Ok. No dessert until veggies.

I can do that.

I tried this hard-nosed approach and discovered that it made all of us miserable.

For one thing, I often have unrealistic expectations about what we “should” do and so when I hold the rest of our life hostage as incentive to complete math lessons and handwriting work, we don’t do anything but math lessons and handwriting work.

And I become a drill sergeant instead of a coach and facilitator. It makes me hate homeschooling.

After missing our weekly date with homeschoolers at the park last Monday, I mentioned how I was feeling to a friend who immediately offered to take the kids to the zoo the next day.

I went through the whole quandary of “should I let them go since I had already made a personal commitment to push through the curriculum this week?” or should I let them go to the zoo.

It should have been a no brainer. A trusted friend was offering an uncommon “day off” for me, and the kids were going to go to the zoo with the one homeschooling mom who knows more about animals than just about anyone I know.

Ok. Just go.

I took the day off and after getting a new pair of black heels at the brand new Target that just opened up around the block (I know … perhaps I am a little superficial and materialistic), had a lot of time to consider my expectations, our time commitments and why we are homeschooling.

I’m not particularly clear on what is the best balance for us with academics, social interactions and all of the natural learning opportunities around us. I come to this internal dialogue having been a homeschooled kid myself, knowing how much I would have enjoyed being a part of a homeschooling community. (We lived in rural Alabama when I was in 7th and 8th grade, and homeschooling was rare).

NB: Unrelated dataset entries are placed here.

As -10.648 13.684 19.743
As -16.73 13.704 19.762
As -19.768 16.734 19.767
As -13.701 16.737 19.758
As -22.797 19.773 19.772
As -16.73 19.773 19.764
As -19.769 22.803 19.769
As -13.757 13.75 22.733
As -16.735 16.737 22.791
As -19.773 19.775 22.797
As -22.761 22.755 22.761

A periodic cell (As64BiIn63), relaxed in r2SCAN+rVV10:
128
Lattice="-12.1647 0 12.1647 0 12.1647 12.1647 -12.1647 12.1647 0" pbc="T T T"
In -3.069 3.064 0.017
In -6.091 3.053 3.049
In -9.126 6.095 3.039
In -3.091 0.004 3.091
In -0.016 3.068 3.072
In -9.097 12.156 3.068
As -4.562 4.568 4.565
As -7.603 7.609 4.562
As -10.652 10.643 4.56
As -13.693 13.685 4.571
In -3.045 3.048 6.091
In -9.117 3.053 6.075
In -6.08 6.091 6.085
In -9.128 9.125 6.081
In -6.081 12.15 6.084
In -18.246 12.161 6.083
In -12.169 12.162 6.087
In -9.122 15.193 6.083
In -12.167 18.234 6.077
As -7.6 4.568 7.604
As -10.646 7.604 7.599
As -4.559 7.609 7.606
As -13.69 10.638 7.603
As -7.607 10.639 7.604
As -16.726 13.683 7.603
As -10.646 13.681 7.605
As -13.687 16.728 7.609
In -9.074 0.004 9.074
In -6.074 3.048 9.12
In -12.148 3.065 9.096
In -9.119 6.095 9.119
In -3.037 6.091 9.128
In -12.165 9.121 9.123
In -6.085 9.125 9.126
In -15.206 12.164 9.124
In -9.124 12.162 9.125
In -3.065 12.152 9.101
In -12.165 15.205 9.125
In -6.081 15.193 9.123
In -9.117 18.232 9.118
As -10.639 4.57 10.639
As -13.687 7.6 10.642
As -7.6 7.604 10.647
As -16.727 10.639 10.639
As -10.645 10.641 10.644
As -19.759 13.685 10.636
As -13.684 13.683 10.645
As -7.605 13.682 10.647
As -16.72 16.728 10.643
As -10.643 16.724 10.644
As -13.68 19.775 10.65
As -4.566 10.643 10.651
In -9.092 3.069 12.149
In -12.165 6.084 12.165
In -15.207 9.122 12.164
In -9.123 9.123 12.165
In -18.242 12.162 12.161
In -12.164 12.163 12.166
In -6.087 12.165 12.172
In -15.205 15.205 12.164
In -9.123 15.207 12.168
In -18.253 18.234 12.163
In -12.164 18.244 12.166
In -6.074 18.233 12.167
In -15.249 21.248 12.171
Bi -12.161 24.308 12.171
As -13.69 4.57 13.691
As -16.73 7.604 13.683
As -10.643 7.601 13.687
As -19.769 10.643 13.678
As -13.685 10.641 13.685
As -7.603 10.64 13.691
As -16.724 13.681 13.683
As -10.644 13.684 13.685
As -4.572 13.689 13.697
As -19.754 16.727 13.691
As -13.685 16.724 13.686
As -7.609 16.731 13.689
As -16.75 19.734 13.695
As -10.649 19.777 13.681
As -22.707 13.793 13.786
As -13.816 22.693 13.812
In -15.21 6.094 15.211
In -18.249 9.125 15.202
In -12.164 9.123 15.207
In -15.204 12.162 15.206
In -9.121 12.168 15.209
In -18.247 15.193 15.208
In -12.162 15.206 15.207
In -21.292 18.237 15.203
In -15.212 18.232 15.212
In -12.176 21.248 15.247
In -18.254 21.275 15.208
As -13.683 7.604 16.729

But I also expect my kids to be proficient enough in reading, writing, math and science to be able to go to college and pursue any life path they want. I want them to know and love history. I believe art and music is essential. Spending time reading and studying the Bible is also a huge part of our family life. So how to do it all?

I am not sure where the balance is. I’ll probably read this blog ten years from now and laugh and I’ll have lots of advice for younger moms with little kids.

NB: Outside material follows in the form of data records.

Mg -4.51 8.374 15.655
Mg 5.855 8.374 15.655
Mg -7.515 10.977 15.657
Mg 2.85 10.977 15.657
Mg -1.055 2.413 17.413
P 1.564 2.558 17.434
Mg -4.284 4.79 17.358
Mg -4.51 12.185 17.413
P -1.891 12.331 17.434
Mg -7.739 14.562 17.358
P -1.728 4.886 17.634
Mg -7.515 7.458 17.579
Mg 2.85 7.458 17.579
P -8.638 9.772 17.634
P 1.728 9.772 17.634
P -5.183 14.658 17.634
Mg -9.76 12.087 17.688
Mg 0.605 12.087 17.688
P -5.019 7.214 17.834
P -8.474 16.986 17.834
Mg 0.829 4.982 17.909
Mg -2.4 7.36 17.855
Mg -2.626 14.755 17.909
Mg -5.855 17.132 17.855
P -5.019 3.549 19.55
P -8.474 13.322 19.55
Mg -9.76 8.568 19.611
Mg 0.605 8.568 19.611
Mg -12.765 11.17 19.612
Mg -2.4 11.17 19.612
P -1.564 1.452 19.749
P -8.474 6.338 19.749
P 1.891 6.338 19.749
Mg -7.515 10.882 19.665
Mg 2.85 10.882 19.665
P -5.019 11.225 19.749
Mg -4.51 8.757 19.834
Mg 5.855 8.757 19.834
Mg -2.489 3.904 19.886
Mg -5.944 5.869 19.888
P -12.256 8.666 19.949
P -1.891 8.666 19.949
Mg -5.944 13.676 19.886
Mg -9.399 15.642 19.888
Mg 0.955 4.884 21.591
P 1.548 9.886 21.587
Mg -9.588 12.398 21.622
Mg 0.802 12.39 21.636
Mg -2.5 14.652 21.61
P -8.83 9.883 21.697
Mg -2.621 7.055 21.828
P -5.183 7.352 21.78
Mg -6.097 16.798 21.821
P -8.624 17.096 21.805
P 1.703 2.418 21.933
Mg -7.717 7.636 21.9
Mg 2.629 7.641 21.935
P -1.751 12.205 21.926
P -1.572 4.785 22.02
Mg -0.861 2.27 22.123
Mg -4.29 12.004 22.106
Mg -11.374 9.753 22.184
Mg -0.942 9.754 22.248
P -5.04 14.527 22.169
Mg -5.81 5.827 23.693
Mg 2.526 10.753 23.705
P -8.459 6.034 23.757
P 1.907 5.998 23.764
Mg -4.423 8.73 23.795
Mg 5.849 8.803 23.806
Mg -7.825 10.809 23.784
Mg -9.345 15.676 23.804
P -8.829 13.179 23.965
P 1.541 13.16 23.992
P -5.412 18.063 24.046
Mg -2.853 3.773 24.061
Mg -0.56 6.166 24.065
P -1.934 8.339 24.099
Mg -1.028 13.347 24.143
Mg -6.367 13.519 24.129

But for now, here are a couple thoughts I have come up with this week.

1). It is very easy to push math and reading on a young child who is not ready. Allowing math and reading instruction to flow naturally out of everyday life is much more inspiring for kids. Delaying academics is in no way being "lazy."

2). As kids get older, if they are not squelched by all the “have-to-dos” in school life, they will find subjects, topics, projects, etc., that challenge them. They will rise to the occasion and learn more than you could have predicted.

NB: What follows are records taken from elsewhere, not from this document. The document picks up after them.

N -7.52 3.558 34.084
Al -12.333 4.026 34.085
Al -9.2 4.415 34.085
N -3.516 5.509 34.085
N -12.049 5.859 34.084
Al -5.216 6.328 34.085
Al -2.083 6.717 34.085
N -0.262 0.801 35.675
N -8.727 1.292 35.675
Ga -1.988 1.71 35.675
Ga -10.494 2.125 35.676
N -4.79 3.102 35.675
N -1.611 3.594 35.675
Ga -6.517 4.012 35.675
Ga -3.377 4.427 35.676
N -9.319 5.404 35.675
N -6.139 5.896 35.675
Ga -11.045 6.314 35.675
Ga -7.906 6.728 35.676
N -6.104 0.906 37.266
N -2.991 1.256 37.266
Al -7.804 1.724 37.266
Al -4.671 2.114 37.266
N -10.632 3.208 37.266
N -7.52 3.558 37.266
Al -12.333 4.026 37.266
Al -9.2 4.415 37.266
N -3.516 5.509 37.266
N -12.049 5.859 37.266
Al -5.216 6.328 37.266
Al -2.083 6.717 37.266
N -0.262 0.801 38.857
N -8.727 1.292 38.857
Ga -1.988 1.71 38.856
Ga -10.494 2.125 38.857
N -4.79 3.102 38.857
N -1.611 3.594 38.857
Ga -6.517 4.012 38.856
Ga -3.377 4.427 38.857
N -9.319 5.404 38.857
N -6.139 5.896 38.857
Ga -11.045 6.314 38.856
Ga -7.906 6.728 38.857
N -6.112 0.904 40.443
N -2.999 1.262 40.443
Al -7.805 1.728 40.442
Al -4.677 2.112 40.443
N -10.64 3.205 40.443
N -7.528 3.563 40.443
Al -12.334 4.03 40.442
Al -9.206 4.413 40.443
N -3.524 5.507 40.443
N -12.056 5.865 40.443
Al -5.217 6.331 40.442
Al -2.089 6.715 40.443
N -0.263 0.791 42.037
N -8.72 1.299 42.036
Ga -1.981 1.716 42.011
Ga -10.496 2.118 42.014
N -4.791 3.093 42.037
N -1.603 3.601 42.036
Ga -6.51 4.018 42.011
Ga -3.38 4.419 42.014
N -9.32 5.394 42.037
N -6.132 5.902 42.036
Ga -11.039 6.319 42.011
Ga -7.908 6.721 42.014
N -6.124 0.909 43.622
N -2.996 1.27 43.626
Al -4.685 2.093 43.649
N -10.652 3.21 43.622
N -7.525 3.572 43.626
Al -9.213 4.395 43.649
N -3.536 5.512 43.622
N -12.053 5.873 43.626
Al -2.097 6.696 43.649
Al -7.804 1.748 43.651
Al -12.333 4.049 43.651
Al -5.216 6.351 43.651
Ga -1.79 1.794 45.015
Ga -10.473 1.929 45.019
Ga -6.319 4.096 45.015
Ga -3.356 4.23 45.019
Ga -10.848 6.397 45.015
Ga -7.885 6.532 45.019
N -0.274 0.79 45.2
N -8.756 1.323 45.194
N -4.803 3.092 45.2
N -1.639 3.624 45.194
N -9.332 5.393 45.2
N -6.168 5.926 45.194

The strained slab of Pmc21 AlGaN2(100) [wurtzite (11-20)] alone (36 Al, 36 Ga and 72 N atoms), relaxed in r2SCAN+rVV10:
144
Lattice="-1.9409 6.9046 0 -11.6454 0 0 0 0 30.72" pbc="T T F"
N -6.118 0.918 6.608
N -3.017 1.328 6.602
N -10.647 3.22 6.608
N -7.546 3.629 6.602
N -3.53 5.521 6.608
N -12.075 5.931 6.602
Al -7.619 1.854 6.82
Al -4.67 1.96 6.824
Al -12.148 4.156 6.82
Al -9.198 4.261 6.824
Al -5.032 6.457 6.82
Al -2.082 6.562 6.824
N -0.272 0.845 8.231
N -8.72 1.328 8.224
Ga -1.994 1.761 8.17
Ga -10.496 2.143 8.178
N -4.801 3.147 8.231
N -1.603 3.629 8.224
Ga -6.522 4.063 8.17
Ga -3.38 4.445 8.178
N -9.33 5.448 8.231
N -6.132 5.931 8.224
Ga -11.051 6.364 8.17
Ga -7.909 6.746 8.178
N -6.106 0.926 9.807
N -2.992 1.301 9.804
Al -7.795 1.761 9.827
Al -4.678 2.143 9.828
N -10.634 3.228 9.807
N -7.521 3.603 9.805
Al -12.323 4.063 9.827
Al -9.207 4.444 9.828
N -3.518 5.529 9.807
N -12.049 5.904 9.804
Al -5.207 6.364 9.827
Al -2.09 6.746 9.828
N -0.257 0.838 11.406
N -8.72 1.32 11.403
Ga -1.985 1.739 11.396
Ga -10.484 2.154 11.399
N -4.786 3.139 11.406
N -1.604 3.621 11.403
Ga -6.513 4.041 11.396
Ga -3.368 4.455 11.399
N -9.314 5.441 11.406
N -6.133 5.923 11.403
Ga -11.042 6.342 11.396
Ga -7.896 6.757 11.399
N -6.104 0.938 12.99
N -2.991 1.288 12.989
Al -7.804 1.756 12.989
Al -4.671 2.146 12.99
N -10.633 3.24 12.99
N -7.52 3.589 12.989
Al -12.333 4.058 12.989
Al -9.2 4.447 12.99
N -3.516 5.541 12.99
N -12.049 5.891 12.989
Al -5.216 6.359 12.989
Al -2.083 6.749 12.99
N -0.262 0.833 14.58
N -8.727 1.324 14.58
Ga -1.988 1.742 14.58
Ga -10.494 2.157 14.581
N -4.79 3.134 14.58
N -1.611 3.626 14.58
Ga -6.517 4.044 14.58
Ga -3.377 4.458 14.581
N -9.319 5.436 14.58
N -6.14 5.928 14.58
Ga -11.045 6.345 14.58
Ga -7.906 6.76 14.581
N -6.104 0.938 16.171
N -2.991 1.288 16.17
Al -7.804 1.756 16.171
Al -4.671 2.146 16.171
N -10.633 3.24 16.171
N -7.52 3.589 16.17
Al -12.333 4.058 16.171
Al -9.2 4.447 16.171
N -3.516 5.541 16.171
N -12.049 5.891 16.17
Al -5.216 6.359 16.171
Al -2.083 6.749 16.171
N -0.262 0.833 17.762
N -8.727 1.324 17.762
Ga -1.988 1.742 17.761
Ga -10.494 2.157 17.762
N -4.79 3.134 17.762
N -1.611 3.626 17.762
Ga -6.517 4.044 17.761
Ga -3.377 4.458 17.762
N -9.319 5.436 17.762
N -6.14 5.928 17.762
Ga -11.045 6.345 17.761
Ga -7.906 6.76 17.762
N -6.112 0.936 19.348
N -2.999 1.294 19.348
Al -7.805 1.76 19.347
Al -4.677 2.144 19.347
N -10.64 3.237 19.348
N -7.528 3.595 19.348
Al -12.334 4.061 19.347
Al -9.206 4.445 19.347
N -3.524 5.539 19.348
N -12.056 5.897 19.348
Al -5.217 6.363 19.347
Al -2.089 6.747 19.347
N -0.263 0.823 20.942
N -8.72 1.331 20.941
Ga -1.981 1.748 20.916
Ga -10.496 2.15 20.919
N -4.792 3.125 20.942
N -1.603 3.632 20.941
Ga -6.51 4.05 20.916
Ga -3.38 4.451 20.919
N -9.32 5.426 20.942
N -6.132 5.934 20.941
Ga -11.039 6.351 20.916
Ga -7.908 6.753 20.919
N -6.124 0.941 22.527
N -2.996 1.302 22.531
N -10.652 3.242 22.527
N -7.525 3.604 22.531
N -3.536 5.544 22.527
N -12.053 5.905 22.531
Al -7.804 1.78 22.556
Al -4.685 2.125 22.554
Al -12.333 4.081 22.556
Al -9.214 4.427 22.554
Al -5.216 6.383 22.556
Al -2.097 6.728 22.554
Ga -1.79 1.826 23.92
Ga -10.473 1.96 23.924
Ga -6.319 4.128 23.92
Ga -3.356 4.262 23.924
Ga -10.848 6.429 23.92
Ga -7.885 6.564 23.924
N -0.274 0.822 24.104
N -8.756 1.355 24.099
N -4.803 3.124 24.104
N -1.639 3.656 24.099
N -9.332 5.425 24.104
N -6.168 5.958 24.099

The interface (36 Al, 36 Ga, 72 N, 63 O and 42 Pr atoms), relaxed in r2SCAN+rVV10:
249
Lattice="-1.9409 6.9046 0 -11.6454 0 0 0 0 51.84" pbc="T T F"
O -9.705 5.916 6.556
O -5.823 5.916 6.556
O -1.941 5.916 6.556
Pr -11.648 4.766 7.171
Pr -7.766 4.766 7.171
Pr -3.885 4.766 7.171
O -9.703 2.801 7.583
O -5.821 2.801 7.583
O -1.939 2.801 7.583
Pr -11.646 1.032 7.71
Pr -7.764 1.032 7.71
Pr -3.883 1.032 7.71
O -11.644 6.829 8.389
O -7.762 6.829 8.389
O -3.881 6.829 8.389
O -11.645 4.283 9.451
O -7.763 4.283 9.451
O -3.881 4.283 9.451
Pr -9.705 3.117 10.104
Pr -5.824 3.117 10.104
Pr -1.942 3.117 10.104
O -11.646 1.281 10.301
O -7.764 1.281 10.301
O -3.882 1.281 10.301
Pr -11.645 6.363 10.67
Pr -7.763 6.363 10.67
Pr -3.881 6.363 10.67
O -9.703 5.23 11.329
O -5.821 5.23 11.329
O -1.939 5.23 11.329
O -9.704 2.6 12.456
O -5.823 2.6 12.456
O -1.941 2.6 12.456
Pr -11.645 1.487 13.119
Pr -7.764 1.487 13.119
Pr -3.882 1.487 13.119
O -11.645 6.547 13.373
O -7.764 6.547 13.373
O -3.882 6.547 13.373
Pr -9.704 4.702 13.628
Pr -5.823 4.702 13.628
Pr -1.941 4.702 13.628
O -11.645 3.59 14.291
O -7.764 3.59 14.291
O -3.882 3.59 14.291
O -11.645 0.963 15.392
O -7.764 0.963 15.392
O -3.882 0.963 15.392
Pr -11.645 6.755 16.055
Pr -7.764 6.755 16.055
Pr -3.882 6.755 16.055
O -9.704 4.91 16.31
O -5.823 4.91 16.31
O -1.941 4.91 16.31
Pr -11.645 3.066 16.564
Pr -7.764 3.066 16.564
Pr -3.882 3.066 16.564
O -9.704 1.953 17.227
O -5.823 1.953 17.227
O -1.941 1.953 17.227
O -11.645 6.231 18.329
O -7.764 6.231 18.329
O -3.882 6.231 18.329
Pr -9.704 5.118 18.991
Pr -5.823 5.118 18.991
Pr -1.941 5.118 18.991
O -11.645 3.273 19.246
O -7.764 3.273 19.246
O -3.882 3.273 19.246
Pr -9.704 1.429 19.501
Pr -5.823 1.429 19.501
Pr -1.941 1.429 19.501
O -11.645 0.316 20.163
O -7.764 0.316 20.163
O -3.882 0.316 20.163
O -9.759 4.622 21.278
O -5.771 4.668 21.356
O -1.976 4.691 21.367
O -9.657 1.601 21.99
O -5.769 1.703 22
Pr -11.664 3.485 21.973
Pr -7.776 3.505 21.954
Pr -3.882 3.46 21.96
O -2.042 1.746 22.078
Pr -13.49 6.828 22.442
Pr -9.734 6.802 22.372
Pr -5.899 6.784 22.446
O -7.856 5.617 23.052
O -11.604 5.601 23.258
O -3.804 6.181 23.622
O -11.546 2.405 24.097
O -7.753 2.81 24.178
O -3.726 3.091 24.268
Pr -2.124 1.489 24.824
O -4.434 0.506 24.888
Pr -9.658 1.674 25.317
Pr -5.931 2.237 25.329
Pr -7.662 5.463 25.354
Pr -11.429 4.735 25.458
Pr -3.328 4.864 25.65
O -7.76 0.199 25.709
O -13.206 6.447 25.738
O -5.611 4.652 25.937
O -9.418 3.838 26.143
O -1.435 3.317 26.225
N -2.232 0.816 27.576
N -10.724 1.51 27.668
Ga -0.859 2.225 27.699
N -6.904 2.961 27.68
Ga -12.913 6.54 27.681
Ga -9.806 6.663 27.689
N -3.789 3.59 27.794
Ga -8.546 3.96 27.826
Ga -5.562 4.296 27.823
N -11.323 5.52 27.778
N -8.11 5.832 27.791
Ga -3.793 1.754 27.969
N -2.412 5.924 29.168
Al -4.092 6.734 29.193
N -8.148 0.899 29.261
N -5.022 1.255 29.311
Al -9.828 1.772 29.278
Al -6.723 2.083 29.283
N -1.046 3.267 29.293
Al -2.724 4.093 29.261
Al -11.248 4.474 29.288
N -5.537 5.536 29.277
Al -7.232 6.324 29.31
N -9.586 3.595 29.362
N -2.281 0.814 30.826
Ga -13.075 6.341 30.843
N -10.756 1.313 30.865
Ga -3.995 1.743 30.904
Ga -0.871 2.151 30.857
N -6.809 3.122 30.865
N -3.621 3.632 30.876
Ga -8.536 4.039 30.904
Ga -5.39 4.445 30.878
N -11.363 5.432 30.898
N -8.16 5.918 30.904
Ga -9.937 6.733 30.866
N -2.436 5.897 32.443
Al -4.112 6.745 32.443
N -8.138 0.927 32.454
N -5.022 1.292 32.465
Al -9.834 1.746 32.455
Al -6.707 2.136 32.458
N -1.024 3.222 32.459
N -9.559 3.583 32.476
Al -2.707 4.06 32.463
Al -11.238 4.434 32.465
N -5.546 5.536 32.459
Al -7.24 6.357 32.47
N -2.284 0.824 34.048
N -10.75 1.316 34.048
Ga -4.01 1.734 34.047
Ga -0.871 2.148 34.048
N -6.813 3.126 34.048
N -3.633 3.617 34.048
Ga -8.539 4.035 34.047
Ga -5.4 4.45 34.048
N -11.341 5.427 34.048
N -8.162 5.919 34.048
Ga -13.068 6.337 34.047
Ga -9.928 6.751 34.048
N -8.126 0.929 35.639
N -5.014 1.279 35.638
Al -9.827 1.748 35.638
Al -6.694 2.137 35.639
N -1.01 3.231 35.639
N -9.542 3.581 35.638
Al -2.71 4.049 35.638
Al -11.222 4.439 35.639
N -5.538 5.532 35.639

These two thoughts probably reflect my DeMillian influence. But they do seem to be true in our house. I’m sure I’ll have more thoughts on this.

Speaking of the power of kids performing well when inspired and challenged .....


This is the hill she wanted to run. It took us ten minutes to gingerly walk down the steep steps.

And five and a half to run up! Ok, six for her. But she was a little mountain goat.

We reached the top of the hill, just in time to see the sun set into the Pacific and reflect on the city from downtown and Hollywood to the Santa Monica mountains. She loves going for a run with me these days.

How it all works

On Sunday Kip decided to give me a real lesson, white-board diagram and all, on how our camera works. Our "good" camera has been out of commission since August, and I was anxious to see how the new lens works. I love taking pictures, but the physics of how it works is challenging for me. So it was a good opportunity for me to model learning something difficult. (That is another Thomas Jefferson Education key point.)

So while I was learning how to use the camera, Kip was taking apart the sewing machine to figure out why it wasn't working. He and our son figured it out and here our son is explaining the inner workings to his sister, who is on the phone with a friend. It's a nice slice of life at our house, and if in a small way, it demonstrates how learning best works, each person challenging themselves to do something that is personally gratifying and even helpful to the family. We all learn from each other.